The bank's net income for the third-quarter period beat the highest estimate, with pre-tax profit also ahead of expectations. Net income increased to 1.25 billion francs ($1.25 billion), while pre-tax profit came in at 1.67 billion francs ($1.67 billion).

The global wealth management unit's profit before taxes rose 3% in the third quarter, while the unit's income and expenses both rose by 2%.

At the bank's investor day in London, Mr. Ermotti cited a bolder set of financial targets, including profit growth in private banking and a commitment to cut about 800 million francs ($800 million) of costs and further boost capital. The bank kept a January goal of attracting net new money and said it's ahead on its share buyback plans. It also said it may take longer than expected to meet some of its goals.

Mr.

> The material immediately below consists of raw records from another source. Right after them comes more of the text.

First-principles data

Compound; Space group; Theory; a-axis length [Å]; Lattice parameter b [Å]; Length of lattice vector c [Å]; Density ρ [g/cm³]; Average nearest-neighbor distance [Å]; β angle of the conventional unit cell [deg]
TiTaNbC3; Pm; r2SCAN; 5.428; 3.135; 7.673; 9.100; 2.193; 90.12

First-principles data

rubidium copper palladium telluride RbCuPdTe5 (P21/m), temperature: 300, bands: hse06, carriers: electrons, doping: 19; phonons at Γ and the response to a field (r2SCAN); static permittivity entered in the AMSET transport calculation 14.4; effective polar optical phonon energy 10 meV
AlGeSbTe (P3m1), temperature: 300, bands: hse06, carriers: holes, doping: 19; phonons at Γ and the response to a field (r2SCAN); static permittivity entered in the AMSET transport calculation 9.9; effective polar optical phonon energy 33 meV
First-principles data

We ran RPBE on the (0001) surface of ZnAl2 in P-3m1 and found that its RPBE ΔE_ads(*O) is -1.62 eV, its *CO adsorption energy ΔE from RPBE is -0.14 eV and its O adsorption energy minus CO adsorption energy (RPBE) is -1.48 eV.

| Formula | Space group | System | Functional | Remark | Result | experimental value |
|---|---|---|---|---|---|---|
| cubic Pd | Fm-3m | - | SevenNet-l3i5 (machine-learned potential) | - | bulk modulus 166 GPa | bulk modulus = 180.8 GPa (fcc) |
| trigonal ThSn2O6 | P-31m | - | r²SCAN | - | ρ_calc 7.501 g/cm^3; average distance from each atom to its closest neighbor 2.100 Å; a 5.364 Å; unit-cell edge length c 5.024 Å; average nearest-neighbor distance at the 6-coordinate Sn site 2.068 Å | - |
| trigonal Ga4N3Sb | P3m1 | - | LDA | - | volume 14.8 Å³/atom | - |
| monoclinic ordered Sc2Se1.5Te1.5 | Cm | - | PBE+D3(BJ) | - | average distance from the Sc site to its first coordination shell 2.808 Å | - |
| orthorhombic ordered Sn0.25Ge0.75O2 | Cmmm | - | GGA-PBEsol | - | E_form -1.73 eV/atom | - |
| ZrCoN2 | R-3m | - | SevenNet-0 (machine-learned potential) | not the ground state; doubtful: it relaxed to a cell whose proportions differ from the given one's by over 8% | lowest optical phonon frequency at Γ (imaginary shown as negative) -154.2 1/cm | - |
| tetragonal Fe5Co2Pt3 | P4/mmm | - | GGA-PBE | - | ρ_calc 12.51 g/cm^3; average distance from each atom to its closest neighbor 2.555 Å; a 2.750 Å; unit-cell edge length c 17.25 Å; average nearest-neighbor distance at the 12-coordinate Pt site 2.713 Å | - |
| InGa5P6 | R3 | - | SevenNet-0 (machine-learned potential) | - | bulk modulus 72 GPa | - |
| orthorhombic HfMoSi4 | F222 | - | rev-vdW-DF2 | doubtful: it includes the strain energy of another functional's geometry | E_form -0.41 eV/atom | - |
| rhombohedral Sb2SeTe2 | R-3m | same cell size and shape as Ga2SeTe2 | r2SCAN+rVV10 | doubtful | density of electronic states g(E) within roughly 0.2 eV on either side of the Fermi level 0.054 states/eV per atom | - |
| tetragonal ZnTiCo6C2 | P4/mmm | - | GGA-PBEsol | - | E_form -0.18 eV/atom | - |
| cubic SrTiO3 | Pm-3m | -1% equibiaxial strain in (001) | PET-OMAD-S (machine-learned potential) | - | energy relative to the unstrained structure 2.788 meV atom⁻¹; mean in-plane stress σ∥ (positive = tensile) -3.881 GPa | - |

First-principles data

ωB97M-V//r²SCAN+rVV10 gives the etch step *InF + F2(g) → *InF-F + F (on 1 P) (F2 splitting its F-F bond; once the site has reacted with 1 F2) on pristine InP(110) surface (1.47 nm^2 surface supercell) (remark: not checked against measurements) a reaction energy ΔEr from the isolated reactants to the product of -5.95 eV.

RPBE//rev-vdW-DF2 gives Ru(C2H4)(a) → Ru(a) + C2H4(a) on the (0001) face of ruthenium (remark: this method puts whole depositions too far uphill) an energy change of the surface reaction, each species adsorbed on its own of 0.02 eV.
DFT results

[r2SCAN+U] NaLi2MnAl3O7 (space group R3m, No. 160): magnetisation with spins free to turn = 0.00 T, net moment per magnetic atom with spins free to turn = 0.00 μB
[r2SCAN] MgMn3Al2Ge2 (space group P-4m2): magnetisation with spins free to turn = 0.57 T, lead of the lowest order, collinear or not, over parallel spins = 69 meV per magnetic atom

Calculated properties

YbI2 in P-3m1 by r²SCAN+rVV10 => layer electron affinity 2.68 eV, layer thickness between outermost nuclei 3.59 Å, layer strain when freed 0.0 %, layer spacing in the crystal 6.98 Å, shortest contact between layers 4.25 Å
L12 LuAl3(100) slab, outermost layer 2 Al, subsurface LuAl by r²SCAN => work function 4.39 eV
wurtzite GaN, P atom occupying a N lattice site complexed with a P atom occupying a N lattice site by HSE06 => binding energy (positive if they attract) (P_N(+1) + P_N(+1) → P_N–P_N(+2)) 1.34 eV, binding energy (positive if they attract) (P_N(0) + P_N(0) → P_N–P_N(0)) -0.02 eV
CoMn4O8(100) slab in C2/m, outermost layer 2 O, subsurface 2 Mn by r²SCAN => work function 5.86 eV
GaIrS in Pmn21, (110) surface, ending in GaS over Ir by r²SCAN => surface energy 1.13 J/m²
Mg4NiO5(31-2) slab in C2/m, outermost layer Mg4NiO5, subsurface Mg4NiO5 by r²SCAN+U => surface energy 1.10 J/m²
SiP2 in Pbam by r²SCAN+rVV10 => exfoliation energy 18.5 meV/Å², exfoliation energy 53 meV/atom, exfoliation energy from a better stacking 19.4 meV/Å², layer ionisation energy 5.92 eV, layer electron affinity 4.17 eV
BiSbTe3 in P2/m, Bi-on-Sb antisite, at the chemical potential limit most favorable to the defect by r²SCAN+rVV10 with HSE06 band edges => formation energy with Fermi level at valence band top (charge +2) 0.97 eV, formation energy with Fermi level at valence band top (charge 0) -0.02 eV
Pb5ZrTi4O15 in Cmm2, N atom occupying an O lattice site, crystallographic site 8f, atomic coordinates (0.25, 0.35, 0.35) by r²SCAN with HSE06 band edges => emission width at 300 K (electron capture at charge 0) 0.58 eV
AgCuPSe4(001) slab in I-4, outermost layer a half-occupied layer of P, subsurface 2 Se by r²SCAN+rVV10 => mean surface energy 0.45 J/m², mean tensile surface stress averaged over directions 0.7 N/m
CuSiO3 in Pmma, (001) surface, ending in O (out of SiO) over Si (out of SiO) and 2 O, from the bulk band edges by HSE06 => ionization potential 8.17 eV
Cr5Al2C3(01-12) slab in R-3m, outermost layer Al, subsurface Cr, Cr, C and CrC by r²SCAN => outer atoms move out from slab middle (Al) -0.10 Å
Calculated properties

formula; system; functional; remark; mean Born charge of magnesium [e]; mean Born charge of hafnium [e]; mean Born charge of oxygen [e]
tetragonal (P42/nmc) HfO2 with Mg on 3.12% of the cation sites and compensating vacancies on 1.56% of the O sites; clamped to the polar phase's (001) plane at -1% biaxial strain, in its own lowest orientation, one quasi-random Hf31MgO63 cell; r2SCAN+rVV10; the tetragonal cell is distorted, and is tetragonal only on average; 2.27; 5.18; -2.59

## HfO2 in P42/nmc
hybrid DFT (HSE06) results
calculated E_gap: 6.3 eV
experiment: HfO2 (phase not stated): band gap 5.8 eV

## Ge3N4 in P31c, +1.2% uniaxial strain along [0001]
DFT-LDA results
calculated E_gap: 2.4 eV

## Bi4O4Cl3Br in Amm2
HSE06@PBE results
calculated E_gap: 3.4 eV

## HfGeO4 in I4_1/a
DFT (PBE) results
calculated E_gap: 4.1 eV

## SnSi2O6 in C222, +3% uniaxial strain along [010]
DFT (PBEsol) results
calculated E_gap: 3.2 eV

## Al2Ga3InP6 in Pm, +1.5% uniaxial strain along [010], other dimensions held
GW (G0W0@PBE) results
calculated E_gap: 2.2 eV

## CdAl2HfO6 in P-3m1
DFT-LDA results
calculated E_gap: 1.6 eV

## BiCuF4 in R-3m
DFT (PBE) results
calculated E_gap: 0.8 eV

## Ru3Mn in P4/mmm
rSCAN results
remark: doubtful
calculated E_gap: 0.0 eV

## CuAu-I ordered InGaAs2 in P-4m2, -0.8% biaxial strain in the (001) plane
DFT-LDA results
calculated E_gap: 0.0 eV
experiment: Ga0.5In0.5As (alloy, F-43m): band gap 0.72 eV (polycrystal, 300 K, direct, n = 5e16 to 2.5e18 cm-3, photoconductivity)

## marcasite-type OsP2, +1.6% uniaxial strain along [010]
DFT (PBE) results
calculated E_gap: 0.8 eV
experiment: unstrained OsP2 (C18, Pnnm): band gap 1.2 eV

## Pb2Ta2Ca in P4/nmm
DFT (PBE) results
calculated E_gap: 0.0 eV

## WGeO4 in P2_13
HSE06@PBE results
calculated E_gap: 4.9 eV

## In2TeSe, 2D form
HSE06@PBE results
calculated E_gap: 1.8 eV

## K8GaNbO8 in C2/m
DFT (PBE) results
calculated E_gap: 0.0 eV

## SnCd3Hf4O12 in Im-3
DFT-LDA results
calculated E_gap: 3.2 eV

## Al2YLuO6 in R32, at 3 GPa
HSE06@PBE results
calculated E_gap: 7.2 eV

## TiO2 in Fm-3m, on the lattice of ZrO2
MS2 results
calculated E_gap: 1.4 eV
experiment: unstrained TiO2 (phase not stated): band gap 3.0 eV (bulk)

## SnTiPbBaO6 in F-43m, +1.2% uniaxial strain along [001]
HSEsol results
calculated E_gap: 4.2 eV

## Sr3O2Se in P-3m1, on the lattice of Sr3O2S
HSE06@PBE results
calculated E_gap: 2.6 eV

## Ge2Si in C2/m
AM05 results
calculated E_gap: 0.5 eV

## sulvanite-type TaCu3Te4
DFT (PBE) results
calculated E_gap: 1.1 eV

## GaAl3As4 in P-43m, -2.25% biaxial strain in the (111) plane, other dimensions held
GW (G0W0@PBEsol) results
calculated E_gap: 1.7 eV
experiment: unstrained Ga0.25Al0.75As (alloy, F-43m): band gap 2.0 eV (300 K, indirect, Schottky barrier photoresponse)

## WMoO6 in P4mm, -2.4% uniaxial strain along [110]
GW (G0W0@PBE) results
remark: doubtful: the cells may differ in a second way, such as a distortion that only some of them made, so their differences needn't come from the stated change
calculated E_gap: 1.1 eV

## RuBiO3 in R3c
DFT (r2SCAN) results
calculated E_gap: 0.0 eV

## AuAg2Sn in Amm2, on the lattice of AuCu2Sn
DFT (PBE) results
calculated E_gap: 0.0 eV

## Ga6PN5 in P31m, +1.5% biaxial strain in the (0001) plane
HSE06@PBE results
calculated E_gap: 2.3 eV

## GeSSe in C2, I212121 order
hybrid DFT (HSE06) results
calculated E_gap: 2.6 eV

## TiZrBa2O6 in Fm-3m, +1.5% biaxial strain in the (001) plane
SCAN results
calculated E_gap: 2.7 eV
experiment: unstrained TiZrBa2O6 (alloy, Pm-3m): band gap 3.3 eV (diffuse reflectance)

## SnHfO4 in P-4m2
B3LYP results
calculated E_gap: 3.5 eV

## half-Heusler PtYSb
hybrid DFT (HSE06) results
calculated E_gap: 0.9 eV
experiment: band gap 0.16 eV (high-temperature resistivity)

## SiO2 in P6222
HSEsol results
calculated E_gap: 7.4 eV
experiment: SiO2 (phase not stated): band gap 9.0 eV (indirect)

- Li2InAlSe4 (space group I-4): PET-OMAD-S+D3(BJ) (machine-learned potential) arithmetic mean of the Voigt and Reuss shear moduli 14.41 GPa, Young's modulus (Voigt–Reuss–Hill average) 38.57 GPa, elastic tensor component C11 51.26 GPa, elastic tensor component C12 30.32 GPa, elastic tensor component C13 35.71 GPa, elastic tensor component C33 53.77 GPa
- YSc6InN8 (space group Cmmm): PET-MAD-S 1.6 (machine-learned potential) arithmetic mean of the Voigt and Reuss shear moduli 139.3 GPa, Young's modulus (Voigt–Reuss–Hill average) 334.2 GPa, Poisson's ratio νH in the Hill approximation 0.199, longitudinal sound velocity vl (polycrystalline) 8.529 km/s, polycrystalline transverse sound velocity 5.227 km/s, Debye temperature ΘD from the average sound velocity 752.1 K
Compound	Symmetry	System	Method	Result
MgInAlO4	R3m	-0.8% biaxial strain in the (0001) plane	MACE-MPA-0 (machine-learned potential)	energy difference ΔE with respect to the unstrained lattice 1.281 meV per atom; mean in-plane normal stress in the tension-positive convention -2.257 GPa
MgSiO3	R3c	-	WC	CBM effective mass 0.43 m₀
According to r2SCAN+rVV10, the indium rhenium sulfide InReS3 (P-1) has a crystallographic density D_x of 6.04 g/cm^3, an energy relative to competing phases of 56 meV per atom and a crystal binding energy relative to isolated atoms of 4.61 eV atom⁻¹.
According to HSE, HoOCl (P4/ncc) (remark: 4f levels left out) has a calculated smallest direct band-gap energy E_g,dir of 6.25 eV.
According to r²SCAN, the (42-3) surface of chromium sulfide Cr5S8 (C2/m) has a surface formation energy of 0.7 J/m².
According to r2SCAN+rVV10, Sb2S3 (Cmc21) has a magnetization M of 0.0 μ_B/atom.
According to r2SCAN+U, Mn5SiO12 (C2/m) has a formation energy from the elements of -2.0 eV atom⁻¹.
According to vdW-DF3-opt2, KSbSeS (P21/m) has a formation energy from the elements of -0.7 eV atom⁻¹.
According to HSE06+D3, PdTe6O13 (R-3) has a calculated E_g of 3.4 eV.
At the r2SCAN+U level, the cobalt gold oxide Co2Au2O5 (C2/m) (remark: the magnetic order is undecided) shows a magnetization M of 0.4 μ_B/atom.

Formula & System & Method & Remark & log10 of net reaction events per site per second at 150 °C, disregarding competing reactions & log10 of net reaction events per site per second at 250 °C, disregarding competing reactions & log10 of net reaction events per site per second at 350 °C, disregarding competing reactions \\
\hline
W(110) (clean surface) & reaction Ta(NtBu)(NMe2)3 → Ta(NtBu)(NMe2)2* + NMe2* (Ta(NtBu)(NMe2)3 = (tert-butylimido)tris(dimethylamido)tantalum) at a full inhibitor layer of aniline (bound by aniline → C6H6N* + ½ H2; 2.0 per nm²), lateral cell area 1.48 nm², under 10 Pa of gas & transition-state theory on optB88-vdW//r²SCAN+rVV10 & not checked against measurements; the product can fall back, so it assumes a further step that takes 1 s; with estimated vibrations & -3.3 & -6.3 & -8.3 \\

Ermotti is under pressure to show investors how the bank can reap greater profits from a merger of its two wealth management businesses and revive a lackluster share price. As competitors close in, some investors have approached the bank to ask about performance, people with knowledge of the matter have said. A 2-billion-franc ($2 billion) share buyback plan earlier this year was questioned by investors who said the bank had room to do more.

‘Broadly Consistent'

"Previous guidance was for up to 2 billion francs which we still believe could be increased over time," Citigroup analysts led by Andrew Coombs wrote in a note to investors, saying the bank could return double that figure to 2020. "UBS's financial targets are broadly consistent with existing consensus."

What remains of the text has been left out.